§ **WORK INSTRUCTION**
Check the three statements here against the blog post on FIDE's players' licences, which comes before the material. For each one, please answer yes or no and quote the exact words of the post that decide it.
1. The letter from the Royal Dutch Chess Federation is signed by nine other national chess federations as well.
2. Every member of the Qualification Commission knew of the proposal for the Regulations.
3. The registration system was meant to take effect on 1 July 2013.

SPRAGGETT ON CHESS
If FIDE gets its way, then very soon national chess federations (ncf) might become little more than servile pawns whose ultimate purpose will be to provide tens of millions of euros into FIDE’s coffers. Apparently it is not enough that the rating fees that FIDE charges, as well as national dues, are enough to balance the FIDE budget…FIDE appears to be looking to make a profit while not increasing/improving or providing new services beyond what already is in place.
Directly below is a letter from the Royal Dutch Chess Federation to FIDE’s PB (Presidential Board). This letter is signed also by 9 other national chess federations (ncf) and essentially puts a blocker on FIDE’s most recent attempt to re-invent ”players’ licences”. It is expected that many other ncf’s will follow these countries’ example. Canada included.
Future FIDE logo??
On 25 January 2013 all national chess federations received an email from FIDE in which Regulations on Registration & Licensing of Players were announced. These Regulations were proposed by the Qualification Commission (although not all members of the QC had knowledge of this proposal) and had been approved by the Presidential Board.
These regulations imply that each NCF should register his players with FIDE by providing information such as the player’s name, gender, place and year of birth, photo, passport number, FIDE ID number (if any). This system should be effective from 1 July 2013. There were penalties announced for organizers who allowed non-licensed players to compete in FIDE-rated tournaments.
In 2011 in Krakow a proposal to introduce a license system for players including a license fee was removed from the agenda after objections by the Chess Federation of the Netherlands. In 2012 in Istanbul a proposal of this kind was not included in the agenda of the General Assembly.
It is highly peculiar, to say the least, that the PB takes such a wide-ranging decision now, without consulting the EB or the GA of FIDE.

§ **DATA**
Relaxed structures from a DFT study of Ga on As's site at the As core of the 30° Shockley partial in GaAs (F-43m)

They can include metastable forms and reference structures, such as a clean host or a free molecule. Learned potentials proposed many of the starting structures, and made any amorphous part.

The defect in the dipole's cell (As287Ga289, charge -3, net moment 1 μB), relaxed in r2SCAN:
576
Lattice="21.4436 -19.6645 0.9696 20.3312 19.6645 -0.8532 0 0 16.0337" pbc="T T T"
As 12.492 9.41 -0.365
Ga 28.727 10.24 -0.285
As 17.193 6.132 -0.189
As 24.151 6.124 -0.153
Ga 19.51 6.941 -0.155
Ga 26.457 6.944 -0.205
As 19.488 9.395 -0.165
As 26.429 9.391 -0.207
Ga 14.826 10.216 -0.237
Ga 21.804 10.211 -0.157
As 14.853 12.678 -0.207
Ga 24.214 3.673 -0.101
As 21.808 12.664 -0.12
Ga 17.185 13.488 -0.132
Ga 24.121 13.488 -0.143
As 24.152 15.937 -0.068
Ga 15.195 0.394 0.025
As 17.247 15.943 -0.045
Ga 19.58 16.776 -0.015
As 12.962 -0.44 0.101
Ga 26.857 -2.856 0.235
Ga 12.948 -2.897 0.274
As 31.64 -3.582 0.393
Ga 10.745 -6.282 0.452
Ga 31.621 -6.065 0.493
As 10.737 -3.898 0.485
As 8.401 -7.001 0.605
Ga 6.126 -2.875 0.75
Ga 33.998 -2.805 0.861
As 6.168 -0.417 0.917
Ga 3.933 0.415 0.958
As 41.199 -0.424 1.106
Ga 38.921 0.411 1.164
As 4.228 2.871 1.215
As 34.159 -0.363 1.28
Ga 6.602 3.663 1.306
As 6.641 6.136 1.377
Ga 34.49 3.747 1.507
As 34.529 6.186 1.538
Ga 8.986 6.927 1.553
Ga 11.326 10.256 1.613
As 11.449 2.823 1.672
As 32.188 2.997 1.675
As 13.7 6.151 1.714
Ga 29.909 7.004 1.673
As 29.894 9.438 1.695
Ga 9.578 -0.608 1.843
Ga 13.733 3.69 1.786
Ga 27.676 3.684 1.85
As 27.622 6.137 1.791
Ga 16.019 6.958 1.8
As 16.005 9.414 1.781
As 22.955 9.383 1.844
Ga 18.328 10.221 1.837
Ga 25.264 10.199 1.806
As 25.255 12.638 1.841
As 18.43 2.854 1.902
As 25.38 2.858 1.908
Ga 20.736 3.668 1.915
As 20.676 6.121 1.858
Ga 22.985 6.935 1.852
As 18.342 12.675 1.875
Ga 20.664 13.493 1.895
As 23.219 -0.418 2.046
As 30.039 -0.405 1.953
Ga 11.697 0.363 2.037
Ga 25.516 0.405 2.007
As 20.711 15.947 1.979
Ga 23.034 16.78 1.961
As 16.296 -0.417 2.084
Ga 18.578 0.402 2.053
As 18.727 -16.789 2.211
Ga 21.044 -15.961 2.182
As 21.042 -3.685 2.187
Ga 16.395 -2.869 2.205
Ga 23.351 -2.87 2.19
As 21.109 -13.503 2.255
Ga 16.501 -12.667 2.313
Ga 23.433 -12.687 2.268
As 16.504 -10.219 2.334
As 23.452 -10.228 2.292
Ga 18.813 -9.404 2.291
Ga 25.777 -9.413 2.337
As 18.789 -6.953 2.271
As 25.766 -6.954 2.307
Ga 14.153 -6.149 2.34
Ga 21.099 -6.138 2.256
As 14.11 -3.703 2.284
As 28.049 -3.676 2.283
Ga 30.37 -2.818 2.319
Ga 28.092 -6.133 2.377
Ga 9.547 -2.919 2.428
Ga 32.167 0.657 2.376
As 30.448 -10.255 2.48
Ga 11.884 -9.442 2.459
As 11.869 -7.014 2.477
As 32.791 -6.93 2.533
Ga 7.224 -6.197 2.626
As 7.258 -3.785 2.689
Ga 35.133 -6.148 2.756
As 35.188 -3.69 2.843
Ga 7.622 0.372 2.842
Ga 37.545 -2.89 2.94
As 2.821 -0.419 2.97
Ga 0.547 0.415 3.034
As 37.782 -0.437 3.152
Ga 35.503 0.366 3.248
As 7.77 2.842 3.32
As 35.615 2.854 3.462
Ga 10.15 3.584 3.58
As 10.165 6.08 3.587
Ga 33.382 6.994 3.562
As 12.495 9.414 3.646
Ga 31.083 3.852 3.69
As 31.051 6.265 3.681
Ga 12.489 6.935 3.69
Ga 28.739 10.235 3.723
As 14.93 2.851 3.829
As 28.84 2.865 3.841
As 17.191 6.128 3.82
Ga 26.463 6.954 3.801
As 19.49 9.396 3.843
As 26.433 9.4 3.8
Ga 14.825 10.224 3.774
As 14.847 12.688 3.805
As 21.913 2.854 3.93
Ga 17.241 3.669 3.886
Ga 24.213 3.673 3.907
As 24.157 6.126 3.854
Ga 19.508 6.94 3.856
Ga 21.807 10.215 3.852
As 21.817 12.669 3.888
Ga 17.18 13.491 3.883
Ga 24.134 13.496 3.86
As 24.181 15.949 3.935
Ga 22.054 0.402 4.04
Ga 28.91 0.385 3.978
As 17.235 15.947 3.976
Ga 19.568 16.777 3.999
As 12.825 -0.434 4.107
As 19.764 -0.417 4.06
As 26.626 -0.419 4.055
Ga 15.099 0.396 4.072
As 22.186 -16.785 4.177
Ga 17.579 -15.964 4.234
Ga 24.526 -15.964 4.192
As 17.572 -3.688 4.21
As 24.529 -3.69 4.218
Ga 19.869 -2.868 4.181
As 17.642 -13.506 4.3
As 24.59 -13.501 4.273
Ga 19.955 -12.685 4.267
Ga 26.927 -12.691 4.34
As 19.968 -10.228 4.292
Ga 15.349 -9.404 4.349
Ga 22.285 -9.412 4.292
As 15.325 -6.96 4.334
As 22.266 -6.956 4.27
Ga 17.625 -6.138 4.276
Ga 24.585 -6.143 4.296
Ga 12.926 -2.88 4.28
Ga 26.845 -2.863 4.252
As 13.051 -10.24 4.439
As 26.952 -10.223 4.354
As 29.297 -6.931 4.407
As 31.656 -3.58 4.398
Ga 29.287 -9.408 4.459
Ga 10.698 -6.163 4.481
Ga 31.627 -6.064 4.499
As 10.65 -3.732 4.46
As 8.393 -6.994 4.607
Ga 6.175 -2.883 4.715
As 6.342 -0.415 4.825
Ga 34.037 -2.844 4.854
Ga 32.251 0.653 4.859
Ga 4.061 0.411 4.952
As 41.153 -0.423 5.136
Ga 38.868 0.412 5.206
As 4.249 2.876 5.217
As 34.371 -0.431 5.276
Ga 6.606 3.699 5.29
As 6.643 6.16 5.391
Ga 34.511 3.753 5.485
As 34.538 6.19 5.543
As 32.226 2.977 5.638
Ga 8.993 6.928 5.556
Ga 11.327 10.258 5.622
As 11.389 2.794 5.672
As 13.678 6.116 5.724
Ga 29.904 7.013 5.712
As 29.893 9.444 5.719
Ga 13.712 3.645 5.794
Ga 27.668 3.689 5.828
As 27.617 6.142 5.8
Ga 16.003 6.936 5.807
As 15.997 9.398 5.788
Ga 18.323 10.21 5.844
Ga 25.274 10.211 5.815
As 30.24 -0.348 5.947
As 18.435 2.856 5.91
As 25.373 2.858 5.918
Ga 20.74 3.671 5.924
As 20.681 6.125 5.866
Ga 22.991 6.94 5.858
As 22.963 9.392 5.851
As 18.343 12.666 5.88
As 25.267 12.657 5.852
Ga 20.665 13.49 5.9
Ga 18.593 0.403 6.048
Ga 25.479 0.405 6.045
As 20.72 15.944 5.981
Ga 23.043 16.782 5.958
As 16.314 -0.42 6.069
As 23.193 -0.421 6.072
Ga 11.611 0.358 6.084
As 18.717 -16.788 6.223
Ga 21.038 -15.961 6.192
As 21.038 -3.687 6.201
Ga 16.397 -2.872 6.205
Ga 23.346 -2.871 6.202
As 21.107 -13.503 6.264
Ga 16.507 -12.664 6.318
Ga 23.432 -12.683 6.277
As 16.506 -10.217 6.345
As 23.454 -10.223 6.3
Ga 18.814 -9.403 6.301
Ga 25.781 -9.408 6.347
As 18.788 -6.952 6.284
As 25.776 -6.947 6.315
Ga 14.157 -6.149 6.342
Ga 21.097 -6.139 6.268
As 14.109 -3.703 6.275
As 28.073 -3.657 6.287
Ga 30.398 -2.781 6.318
As 11.869 -7.011 6.45
Ga 28.104 -6.119 6.383
As 30.451 -10.255 6.49
Ga 11.883 -9.44 6.451
As 32.788 -6.928 6.545
Ga 9.551 -2.98 6.536
Ga 7.241 -6.184 6.633
As 7.242 -3.751 6.71
Ga 35.128 -6.145 6.776
As 35.173 -3.686 6.879
As 2.858 -0.417 6.935
Ga 7.397 0.388 6.914
Ga 37.526 -2.878 6.96
As 9.582 -0.608 6.995
Ga 0.58 0.416 7.01
As 37.7 -0.419 7.203
Ga 35.409 0.443 7.334
As 7.762 2.83 7.302
As 35.6 2.899 7.48
Ga 10.153 3.568 7.613
As 10.156 6.066 7.597
Ga 33.377 6.991 7.568
Ga 31.084 3.733 7.676
As 31.072 6.182 7.679
Ga 12.482 6.924 7.699
As 12.491 9.404 7.653
Ga 28.729 10.245 7.732
As 14.933 2.842 7.838
As 28.812 2.888 7.839
As 17.19 6.128 7.828
Ga 26.458 6.947 7.812
As 26.431 9.396 7.81
Ga 14.824 10.213 7.781
As 14.853 12.675 7.81
Ga 28.997 0.444 7.911
As 21.912 2.853 7.941
Ga 17.241 3.671 7.891
Ga 24.214 3.675 7.917
As 24.152 6.127 7.864
Ga 19.508 6.94 7.863
As 19.489 9.395 7.852
Ga 21.806 10.214 7.86
As 21.814 12.668 7.897
Ga 17.185 13.487 7.886
Ga 24.129 13.493 7.87
As 24.162 15.945 7.946
As 26.699 -0.407 8.03
As 17.249 15.942 7.973
Ga 19.583 16.775 8.002
As 12.89 -0.437 8.099
As 19.735 -0.417 8.081
Ga 15.152 0.388 8.059
Ga 22.028 0.4 8.061
As 22.194 -16.785 8.181
Ga 17.581 -15.96 8.248
Ga 24.532 -15.963 8.192
As 17.56 -3.687 8.222
As 24.54 -3.683 8.224
Ga 19.86 -2.869 8.191
As 17.642 -13.502 8.31
As 24.592 -13.501 8.279
Ga 19.956 -12.684 8.277
As 19.973 -10.228 8.3
Ga 22.289 -9.41 8.301
As 15.314 -6.959 8.346
As 22.273 -6.954 8.277
Ga 17.618 -6.137 8.287
Ga 24.592 -6.139 8.302
Ga 12.951 -2.892 8.284
Ga 26.858 -2.856 8.252
Ga 26.927 -12.687 8.354
As 13.036 -10.231 8.448
As 26.95 -10.221 8.368
Ga 15.341 -9.407 8.358
As 29.293 -6.932 8.418
As 31.64 -3.582 8.41
Ga 29.286 -9.409 8.468
Ga 10.733 -6.249 8.486
Ga 31.621 -6.065 8.51
As 10.715 -3.845 8.488
As 8.398 -6.991 8.617
Ga 6.14 -2.871 8.747
Ga 33.997 -2.806 8.878
As 6.219 -0.407 8.921
Ga 3.961 0.416 8.984
As 41.205 -0.425 9.122
Ga 38.925 0.411 9.181
As 4.229 2.873 9.23
As 34.157 -0.364 9.295
Ga 6.601 3.659 9.304
As 6.641 6.131 9.395
Ga 34.491 3.744 9.522
As 34.532 6.182 9.551
Ga 8.987 6.918 9.567
Ga 11.326 10.251 9.63
As 11.409 2.787 9.695
As 32.189 2.996 9.691
As 13.681 6.119 9.732
Ga 29.91 7.006 9.689
As 29.894 9.441 9.712
Ga 13.719 3.652 9.804
As 27.623 6.14 9.808
Ga 16.006 6.937 9.817
As 15.997 9.398 9.798
Ga 25.273 10.212 9.824
As 9.503 -0.614 9.931
As 18.427 2.854 9.919
As 25.382 2.859 9.925
Ga 20.735 3.669 9.932
Ga 27.678 3.685 9.866
As 20.677 6.123 9.875
Ga 22.989 6.94 9.869
As 22.962 9.392 9.861
Ga 18.322 10.211 9.854
As 18.34 12.669 9.892
As 25.268 12.658 9.858
Ga 20.663 13.489 9.912
As 30.039 -0.406 9.97
Ga 25.521 0.406 10.024
As 20.714 15.944 9.996
Ga 23.038 16.778 9.978
As 16.268 -0.417 10.111
As 23.226 -0.419 10.061
Ga 11.693 0.349 10.086
Ga 18.561 0.402 10.073
As 18.729 -16.789 10.228
Ga 21.046 -15.961 10.198
As 21.044 -3.687 10.203
Ga 16.392 -2.869 10.223
Ga 23.353 -2.87 10.206
As 21.109 -13.504 10.272
Ga 16.503 -12.669 10.328
Ga 23.433 -12.688 10.285
As 16.507 -10.221 10.349
As 23.452 -10.228 10.31
Ga 18.815 -9.406 10.306
As 18.792 -6.955 10.287
As 25.766 -6.953 10.326
Ga 21.101 -6.139 10.272
As 14.102 -3.697 10.301
As 28.05 -3.676 10.3
Ga 30.37 -2.818 10.336
Ga 25.776 -9.411 10.358
Ga 14.153 -6.145 10.358
Ga 28.092 -6.133 10.394
Ga 32.166 0.657 10.392
As 30.448 -10.262 10.498
Ga 11.881 -9.432 10.476
As 11.863 -6.997 10.5
As 32.79 -6.934 10.55
Ga 9.557 -2.962 10.479
Ga 7.243 -6.184 10.643
As 7.254 -3.751 10.709
Ga 35.132 -6.151 10.773
As 35.186 -3.692 10.86
Ga 7.526 0.379 10.926
Ga 37.544 -2.892 10.955
As 2.829 -0.421 10.985
Ga 0.551 0.415 11.048
As 37.778 -0.438 11.165
Ga 35.501 0.365 11.262
As 7.784 2.827 11.321
As 35.616 2.853 11.478
Ga 10.164 3.572 11.63
As 10.16 6.068 11.607
Ga 33.384 6.989 11.573
Ga 31.083 3.852 11.706
As 31.052 6.264 11.696
Ga 12.486 6.923 11.711
As 12.491 9.404 11.662
Ga 28.741 10.236 11.74
As 17.185 6.122 11.838
Ga 26.464 6.956 11.818
As 26.435 9.403 11.817
Ga 14.822 10.217 11.79
As 14.844 12.682 11.821
As 14.92 2.844 11.852
As 21.915 2.855 11.945
As 28.84 2.865 11.858
Ga 17.238 3.663 11.904
Ga 24.215 3.674 11.923
As 24.159 6.127 11.87
Ga 19.504 6.937 11.872
As 19.488 9.393 11.86
Ga 21.806 10.213 11.869
As 21.817 12.667 11.905
Ga 17.177 13.488 11.898
Ga 24.134 13.492 11.882
Ga 28.912 0.385 11.995
As 17.233 15.944 11.992
As 24.177 15.944 11.957
Ga 19.565 16.775 12.014
As 19.769 -0.418 12.066
As 26.628 -0.419 12.072
Ga 15.055 0.391 12.096
Ga 22.058 0.403 12.051
As 22.187 -16.786 12.195
Ga 17.578 -15.965 12.25
Ga 24.527 -15.964 12.211
As 17.573 -3.691 12.224
As 24.53 -3.689 12.235
Ga 19.871 -2.87 12.195
As 12.751 -0.437 12.184
As 17.642 -13.506 12.316
As 24.589 -13.503 12.291
Ga 19.954 -12.686 12.284
As 19.968 -10.229 12.309
Ga 22.285 -9.412 12.309
As 15.328 -6.961 12.347
As 22.267 -6.957 12.287
Ga 17.629 -6.14 12.29
Ga 24.585 -6.142 12.313
Ga 12.932 -2.885 12.307
Ga 26.846 -2.863 12.268
Ga 26.928 -12.698 12.36
As 13.055 -10.246 12.445
As 26.952 -10.229 12.372
Ga 15.351 -9.406 12.362
As 29.296 -6.933 12.424
As 31.655 -3.581 12.415
Ga 29.286 -9.41 12.475
Ga 10.692 -6.151 12.507
Ga 31.626 -6.066 12.515
As 10.647 -3.702 12.528
As 8.392 -6.99 12.63
Ga 6.17 -2.899 12.764
Ga 34.036 -2.844 12.87
As 6.321 -0.437 12.905
Ga 32.251 0.653 12.876
Ga 4.039 0.409 12.981
As 41.144 -0.424 13.143
Ga 38.862 0.413 13.217
As 4.245 2.87 13.237
As 34.371 -0.431 13.292
Ga 6.611 3.664 13.324
As 6.646 6.135 13.401
Ga 34.511 3.752 13.501
As 34.538 6.189 13.558
Ga 8.99 6.924 13.577
Ga 11.325 10.256 13.638
As 11.381 2.773 13.718
As 32.226 2.976 13.655
As 13.673 6.107 13.745
Ga 29.904 7.011 13.728
As 29.894 9.442 13.734
Ga 13.707 3.634 13.824
Ga 27.668 3.688 13.844
As 27.617 6.141 13.816
Ga 16 6.93 13.826
As 15.994 9.393 13.804
Ga 25.273 10.209 13.834
As 18.436 2.856 13.925
As 25.373 2.858 13.934
Ga 20.742 3.671 13.939
As 20.681 6.124 13.882
Ga 22.992 6.94 13.874
As 22.963 9.39 13.868
Ga 18.32 10.206 13.861
As 18.34 12.663 13.896
As 25.266 12.654 13.873
Ga 20.661 13.486 13.917
As 30.24 -0.348 13.964
Ga 18.599 0.403 14.047
As 20.713 15.941 13.996
Ga 23.035 16.778 13.981
As 16.323 -0.423 14.063
As 23.194 -0.421 14.085
Ga 25.48 0.405 14.06
As 18.715 -16.788 14.24
Ga 21.037 -15.961 14.21
As 21.039 -3.687 14.216
Ga 16.401 -2.875 14.218
Ga 23.346 -2.871 14.218
Ga 11.571 0.339 14.233
As 21.106 -13.503 14.281
Ga 16.507 -12.665 14.334
Ga 23.43 -12.684 14.295
As 23.453 -10.224 14.317
Ga 18.814 -9.404 14.317
As 18.789 -6.953 14.299
As 25.775 -6.947 14.331
Ga 21.098 -6.139 14.283
As 14.114 -3.707 14.298
As 28.073 -3.657 14.304
Ga 30.398 -2.782 14.334
As 16.506 -10.218 14.36
Ga 25.78 -9.409 14.363
As 11.879 -7.029 14.449
Ga 14.161 -6.153 14.355
Ga 28.103 -6.12 14.4
As 30.449 -10.258 14.505
Ga 11.887 -9.453 14.454
As 32.787 -6.93 14.56
Ga 9.546 -2.962 14.634
Ga 7.242 -6.189 14.663
As 7.242 -3.759 14.75
Ga 35.127 -6.147 14.792
As 35.172 -3.687 14.895
As 2.827 -0.421 14.95
Ga 37.524 -2.878 14.975
Ga 0.558 0.417 15.019
Ga 7.384 0.377 14.986
As 37.699 -0.418 15.218
As 9.546 -0.613 15.26
As 7.767 2.825 15.34
Ga 35.408 0.444 15.35
As 35.598 2.901 15.498
As 10.155 6.077 15.616
Ga 33.377 6.989 15.583
Ga 10.163 3.583 15.658
Ga 31.083 3.732 15.692
As 31.071 6.181 15.695
Ga 12.484 6.931 15.72
Ga 28.996 0.444 15.928
As 14.942 2.846 15.86
As 28.811 2.887 15.856
Ga 17.246 3.675 15.907
As 26.697 -0.407 16.048
As 21.912 2.852 15.957
As 19.737 -0.417 16.088
Ga 22.029 0.4 16.073
As 22.19 -16.785 16.197
Ga 24.53 -15.965 16.217
As 17.562 -3.687 16.237
As 24.538 -3.683 16.24
Ga 19.861 -2.869 16.206
Ga 17.579 -15.959 16.265
As 17.641 -13.501 16.327
As 24.591 -13.503 16.294
Ga 19.954 -12.683 16.294
As 19.971 -10.227 16.318
Ga 22.288 -9.41 16.318
As 22.272 -6.954 16.294
Ga 17.618 -6.138 16.301
Ga 24.591 -6.138 16.318
Ga 26.929 -12.696 16.367
As 26.951 -10.227 16.379
Ga 15.34 -9.409 16.373
As 15.316 -6.962 16.361
As 29.293 -6.932 16.433
As 13.036 -10.235 16.46
Ga 29.285 -9.409 16.483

§ **RESPONSE BELOW**
1. Yes: "This letter is signed also by 9 other national chess federations (ncf)"
2. No: "although not all members of the QC had knowledge of this proposal"
3. Yes: "This system should be effective from 1 July 2013."